- WHAT THE TASK REQUIRES -
For this listing, the lines between the one holding "First-principles data" and the one holding "SCAN & - & 11.6 & - \\", inclusive, must be set down exactly.

- RECORDS SHOWN -
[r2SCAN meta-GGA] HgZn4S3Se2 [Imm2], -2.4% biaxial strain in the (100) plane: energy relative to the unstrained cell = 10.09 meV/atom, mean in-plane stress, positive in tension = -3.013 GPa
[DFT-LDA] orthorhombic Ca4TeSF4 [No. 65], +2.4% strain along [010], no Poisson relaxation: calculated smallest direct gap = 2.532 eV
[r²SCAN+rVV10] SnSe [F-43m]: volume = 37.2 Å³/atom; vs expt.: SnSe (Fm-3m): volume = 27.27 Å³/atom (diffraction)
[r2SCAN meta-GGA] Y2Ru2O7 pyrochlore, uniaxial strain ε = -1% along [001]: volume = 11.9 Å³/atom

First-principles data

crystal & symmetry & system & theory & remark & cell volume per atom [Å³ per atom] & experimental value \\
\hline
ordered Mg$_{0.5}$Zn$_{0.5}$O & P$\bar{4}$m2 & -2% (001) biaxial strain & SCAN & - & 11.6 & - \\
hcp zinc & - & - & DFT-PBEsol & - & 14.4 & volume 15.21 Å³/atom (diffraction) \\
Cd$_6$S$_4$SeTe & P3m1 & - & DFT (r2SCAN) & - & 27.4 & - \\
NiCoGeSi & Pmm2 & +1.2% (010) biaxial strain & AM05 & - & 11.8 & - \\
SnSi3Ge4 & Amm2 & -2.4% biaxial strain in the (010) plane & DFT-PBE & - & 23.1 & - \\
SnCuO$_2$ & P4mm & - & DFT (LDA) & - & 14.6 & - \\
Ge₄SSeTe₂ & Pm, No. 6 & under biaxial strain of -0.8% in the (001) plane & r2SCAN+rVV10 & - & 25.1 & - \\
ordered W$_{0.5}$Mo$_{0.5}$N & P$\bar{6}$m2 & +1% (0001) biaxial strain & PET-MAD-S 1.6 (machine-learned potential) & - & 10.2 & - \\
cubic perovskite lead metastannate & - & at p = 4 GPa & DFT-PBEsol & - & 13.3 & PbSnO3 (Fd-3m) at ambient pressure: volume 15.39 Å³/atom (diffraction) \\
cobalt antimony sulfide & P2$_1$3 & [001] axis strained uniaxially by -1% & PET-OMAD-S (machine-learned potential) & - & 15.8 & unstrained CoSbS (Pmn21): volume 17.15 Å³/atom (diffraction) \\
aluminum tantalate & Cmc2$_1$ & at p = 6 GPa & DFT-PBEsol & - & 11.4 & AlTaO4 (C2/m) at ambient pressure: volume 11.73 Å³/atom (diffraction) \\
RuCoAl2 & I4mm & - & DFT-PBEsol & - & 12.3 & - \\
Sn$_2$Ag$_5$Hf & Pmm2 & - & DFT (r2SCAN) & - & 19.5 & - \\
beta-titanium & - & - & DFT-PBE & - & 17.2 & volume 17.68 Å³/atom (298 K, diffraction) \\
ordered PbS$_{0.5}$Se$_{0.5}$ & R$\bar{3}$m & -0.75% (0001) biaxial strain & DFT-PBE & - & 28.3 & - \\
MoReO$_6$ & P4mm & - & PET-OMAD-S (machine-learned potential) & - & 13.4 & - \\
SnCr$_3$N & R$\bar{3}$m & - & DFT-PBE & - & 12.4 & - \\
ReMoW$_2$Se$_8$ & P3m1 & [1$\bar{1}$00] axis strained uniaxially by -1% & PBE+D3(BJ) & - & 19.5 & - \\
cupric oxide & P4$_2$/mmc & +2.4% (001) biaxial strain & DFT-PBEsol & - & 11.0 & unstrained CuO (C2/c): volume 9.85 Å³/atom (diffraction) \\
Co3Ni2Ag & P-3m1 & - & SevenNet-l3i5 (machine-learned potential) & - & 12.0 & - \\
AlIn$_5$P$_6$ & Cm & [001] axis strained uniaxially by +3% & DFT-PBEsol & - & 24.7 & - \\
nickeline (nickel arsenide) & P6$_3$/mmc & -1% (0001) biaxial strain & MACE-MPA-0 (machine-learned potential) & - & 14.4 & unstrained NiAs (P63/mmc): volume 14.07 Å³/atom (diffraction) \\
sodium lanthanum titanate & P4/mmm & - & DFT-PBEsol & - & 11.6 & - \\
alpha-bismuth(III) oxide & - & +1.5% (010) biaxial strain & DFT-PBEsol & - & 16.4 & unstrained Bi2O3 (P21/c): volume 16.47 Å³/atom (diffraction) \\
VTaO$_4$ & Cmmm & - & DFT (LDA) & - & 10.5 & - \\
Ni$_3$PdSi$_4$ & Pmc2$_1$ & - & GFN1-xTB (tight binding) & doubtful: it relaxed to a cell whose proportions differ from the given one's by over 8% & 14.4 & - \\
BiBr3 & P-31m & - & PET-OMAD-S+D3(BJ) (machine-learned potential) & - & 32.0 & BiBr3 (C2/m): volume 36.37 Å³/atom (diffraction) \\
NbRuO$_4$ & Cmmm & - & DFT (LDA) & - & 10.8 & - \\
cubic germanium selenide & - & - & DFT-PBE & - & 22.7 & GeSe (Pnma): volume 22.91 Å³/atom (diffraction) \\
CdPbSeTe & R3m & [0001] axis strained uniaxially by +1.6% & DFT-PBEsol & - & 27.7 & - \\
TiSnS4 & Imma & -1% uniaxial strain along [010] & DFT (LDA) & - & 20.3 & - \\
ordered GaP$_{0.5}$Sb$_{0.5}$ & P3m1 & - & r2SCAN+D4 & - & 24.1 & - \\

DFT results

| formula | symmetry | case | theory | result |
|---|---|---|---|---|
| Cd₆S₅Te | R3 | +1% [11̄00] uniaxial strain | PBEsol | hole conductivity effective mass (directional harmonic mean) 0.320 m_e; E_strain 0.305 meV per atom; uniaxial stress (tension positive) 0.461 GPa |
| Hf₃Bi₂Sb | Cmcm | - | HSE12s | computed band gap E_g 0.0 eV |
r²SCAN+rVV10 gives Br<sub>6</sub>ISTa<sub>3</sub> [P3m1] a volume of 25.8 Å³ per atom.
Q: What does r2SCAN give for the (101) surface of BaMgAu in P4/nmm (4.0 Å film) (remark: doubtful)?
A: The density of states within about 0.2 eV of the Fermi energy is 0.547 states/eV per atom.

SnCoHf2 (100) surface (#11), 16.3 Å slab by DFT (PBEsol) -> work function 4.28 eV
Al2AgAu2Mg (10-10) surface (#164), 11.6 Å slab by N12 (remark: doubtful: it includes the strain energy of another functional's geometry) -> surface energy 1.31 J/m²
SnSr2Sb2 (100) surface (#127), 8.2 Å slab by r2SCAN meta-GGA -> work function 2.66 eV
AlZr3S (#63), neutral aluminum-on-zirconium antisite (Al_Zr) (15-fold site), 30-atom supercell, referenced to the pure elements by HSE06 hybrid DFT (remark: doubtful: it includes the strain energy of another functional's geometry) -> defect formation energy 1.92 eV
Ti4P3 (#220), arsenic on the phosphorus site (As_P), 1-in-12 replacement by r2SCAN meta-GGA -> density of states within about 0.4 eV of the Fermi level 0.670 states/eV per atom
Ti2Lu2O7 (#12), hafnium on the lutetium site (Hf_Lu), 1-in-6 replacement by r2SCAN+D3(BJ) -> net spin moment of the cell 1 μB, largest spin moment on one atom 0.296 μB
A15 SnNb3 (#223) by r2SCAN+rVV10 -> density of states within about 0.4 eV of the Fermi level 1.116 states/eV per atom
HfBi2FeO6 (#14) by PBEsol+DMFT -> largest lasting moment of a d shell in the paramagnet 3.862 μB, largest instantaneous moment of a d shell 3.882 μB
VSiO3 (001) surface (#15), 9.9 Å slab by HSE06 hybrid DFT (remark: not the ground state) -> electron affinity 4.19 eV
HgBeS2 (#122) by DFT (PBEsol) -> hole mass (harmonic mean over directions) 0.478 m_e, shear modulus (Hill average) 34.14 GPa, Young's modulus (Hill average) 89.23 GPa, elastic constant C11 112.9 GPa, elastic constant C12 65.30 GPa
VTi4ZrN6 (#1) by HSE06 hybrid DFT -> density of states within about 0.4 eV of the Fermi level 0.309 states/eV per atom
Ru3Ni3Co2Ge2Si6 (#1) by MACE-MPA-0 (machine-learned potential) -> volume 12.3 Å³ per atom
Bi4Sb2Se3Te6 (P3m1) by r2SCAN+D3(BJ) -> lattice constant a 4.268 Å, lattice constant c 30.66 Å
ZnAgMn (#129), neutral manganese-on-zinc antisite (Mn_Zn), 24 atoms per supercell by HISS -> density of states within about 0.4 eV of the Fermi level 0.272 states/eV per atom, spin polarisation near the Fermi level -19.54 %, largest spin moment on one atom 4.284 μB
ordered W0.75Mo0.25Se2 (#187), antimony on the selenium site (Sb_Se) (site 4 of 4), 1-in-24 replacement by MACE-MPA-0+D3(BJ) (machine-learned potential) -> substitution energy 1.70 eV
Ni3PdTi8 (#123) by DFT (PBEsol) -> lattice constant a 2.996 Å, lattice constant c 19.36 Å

- TASK SOLUTION -
First-principles data

crystal & symmetry & system & theory & remark & cell volume per atom [Å³ per atom] & experimental value \\
\hline
ordered Mg$_{0.5}$Zn$_{0.5}$O & P$\bar{4}$m2 & -2% (001) biaxial strain & SCAN & - & 11.6 & - \\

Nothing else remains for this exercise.